Mark test_multi_threaded_executor as xfail by ivanpauno · Pull Request #1624 · ros2/rclcpp

ivanpauno · 2021-04-06T20:54:02Z

Related to #1008.

This test has been failing since a while ago, and doesn't seem to be easy to solve.
Marking it as xfail until a solution is found to avoid confusions.

What I think is happening is that the executor is being slow to execute the timer callback sometimes, and then the measured period is sometimes smaller than expected.

e.g.: period = 1000ms
timer ready at t1
callback executed at t1 + 500ms (executor delayed to schedule the callback)
timer ready again at t1 + 1000ms
callback executed at t1 + 1100ms
measured period of 1100ms - 500ms = 600ms

I remember experiencing something like that a lot ago, though I should try again to confirm.

Signed-off-by: Ivan Santiago Paunovic <ivanpauno@ekumenlabs.com>

hidmic

What I think is happening is that the executor is being slow to execute the timer callback sometimes, and then the measured period is sometimes smaller than expected.

That's quite plausible. I'm not sure we can do anything to prevent that, though perhaps we can reduce that latency. A test that's not this sensitive to time would be best e.g. using larger periods or asserts on timer period statistics.

clalancette · 2021-04-07T15:22:39Z

I've been reluctant to add more xfail tests, because right now is the period where we are trying to get rid of them.

What I'll say here is that if we don't solve this issue during the Galactic stabilization period, then I'm OK with marking it as xfail. But I do think this is one of the issues we should take a deeper look on in the next couple of weeks. So I'd say hold off on merging this PR until then.

ivanpauno · 2021-04-07T16:32:33Z

What I'll say here is that if we don't solve this issue during the Galactic stabilization period, then I'm OK with marking it as xfail. But I do think this is one of the issues we should take a deeper look on in the next couple of weeks. So I'd say hold off on merging this PR until then.

Sounds good.

That's quite plausible. I'm not sure we can do anything to prevent that, though perhaps we can reduce that latency. A test that's not this sensitive to time would be best e.g. using larger periods or asserts on timer period statistics.

* Task requirements:
In the pull request thread about test_multi_threaded_executor, which issue number is the change said to be related to?

* Provided data:

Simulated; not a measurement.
{"formula": "NaMn6(P3O10)(P2O7)2", "space_group": "P2_1/m", "property": "band gap and magnetic moments under pressure", "method": {"name": "r²SCAN+U (U = 1.7 eV on Mn), from cells of slightly less and more volume with the shape and atoms relaxed, at 0 K", "program": "dft", "known_error": "In our tests of r²SCAN on nine mostly stiff crystals without moments, the gap's dE/d ln V was on average 1.0 eV from the measured one and its dE/dP 7 meV per GPa, though a soft crystal's error per GPa can be many times that, and those tests say nothing of a magnet's slopes."}, "notes": ["The remaining notes are on the crystal's structure and ground state.", "In our tests on oxides of divalent Mn or Ni, the gap in r²SCAN with a U was mostly too narrow, by up to 1.8 eV.", "r²SCAN+U can choose the wrong magnetic order, or give one to a crystal that really has none."], "caution": "Some of these results are doubtful; see the notes after them.", "structure": {"cell": {"a": 5.37, "b": 26.681, "c": 6.585, "beta": 107.34}, "sites": [["Na", "2e", 0.2301, 0.25, 0.4326], ["Mn", "4f", 0.1236, 0.6833, 0.2795], ["Mn", "4f", 0.1836, 0.5441, 0.6853], ["Mn", "4f", 0.2116, 0.0982, 0.0863], ["P", "2e", 0.4599, 0.25, 0.9132], ["P", "4f", 0.2463, 0.6679, 0.8064], ["P", "4f", 0.2884, 0.5245, 0.2048], ["P", "4f", 0.316, 0.1103, 0.6146], ["O", "2e", 0.1748, 0.25, 0.7871], ["O", "2e", 0.6464, 0.25, 0.781], ["O", "4f", 0.0673, 0.6651, 0.9473], ["O", "4f", 0.1187, 0.6943, 0.5989], ["O", "4f", 0.1265, 0.548, 0.9969], ["O", "4f", 0.1378, 0.5211, 0.367], ["O", "4f", 0.1422, 0.0956, 0.3943], ["O", "4f", 0.1545, 0.1224, 0.7651], ["O", "4f", 0.386, 0.6193, 0.7901], ["O", "4f", 0.4125, 0.0253, 0.1749], ["O", "4f", 0.4616, 0.0592, 0.7054], ["O", "4f", 0.4937, 0.6511, 0.3901], ["O", "4f", 0.4946, 0.7035, 0.9335]], "relaxed_in": "r²SCAN+U (U = 1.7 eV on Mn)", "starting_structure": "a measured one from the Crystallography Open Database"}, "values": {"gap_slope_with_pressure_meV_per_GPa": null, "gap_slope_with_log_volume_eV": null, "least_direct_gap_slope_with_log_volume_eV": null, "log_moment_slope_with_log_volume": 0.05, "hydrostatic_bulk_modulus_GPa": 91.5}, "ground_state": {"method": "r²SCAN+U", "program": "dft", "energy_above_hull_meV_per_atom": 0, "band_gap_eV": 3.97, "magnetic_order": "antiferromagnetic", "kind_of_order_is_decided_in_this_method": false}, "notes_on_the_results": {"notes": ["With 2% less and more volume (steps of 0.02 in ln V), and the shape and atoms relaxed, in the same magnetic order, the pressure changes by +1.94 and −1.72 GPa, which is a bulk modulus of 91.5 GPa. Each 1% of volume changes a by 0.37%, b by 0.46% and c by 0.20%, and the angles too.", "The r²SCAN+U gap changes by +3 meV when squeezed and by −15 meV when stretched. Those make no single slope. The squeezed side alone gives a dE/d ln V of −0.15 eV and the stretched side −0.76, and neither counts as a result.", "The least direct gap changes by +13 meV when squeezed and by −22 meV when stretched. Those make no single slope. The squeezed side alone gives a dE/d ln V of −0.64 eV and the stretched side −1.12, and neither counts as a result.", "The integral of the spin density's size, which is 0.78 μB per atom, changes by −0.09% when squeezed and by +0.09% when stretched, so d ln m/d ln V is 0.05.", "The remaining notes are on the crystal's structure and ground state.", "The magnetic order is undecided, since the lowest states are too close to rank with confidence.", "The gap depends on the order: in r²SCAN+U and on the same k-points, another state, with a net moment of 5.0 μB per formula unit, has a gap that is 0.16 eV narrower."]}, "run_times": {"this_property": ["r²SCAN+U relaxation in a fixed cell, 7 runs (76 atoms, 42 k-points, spin-polarised): from 3.6 min (5 steps) to 6.5 min (9 steps) on 16 vCPUs (AMD EPYC), summing to 36 min.", "r²SCAN+U single point with band energies, 3 runs (76 atoms, 42 k-points, bands at 43 k-points, spin-polarised): 2.2 to 2.9 min each on 16 vCPUs (AMD EPYC), summing to 7.8 min.", "Together these used 12 vCPU-hours."]}}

* Expected answer:
#1008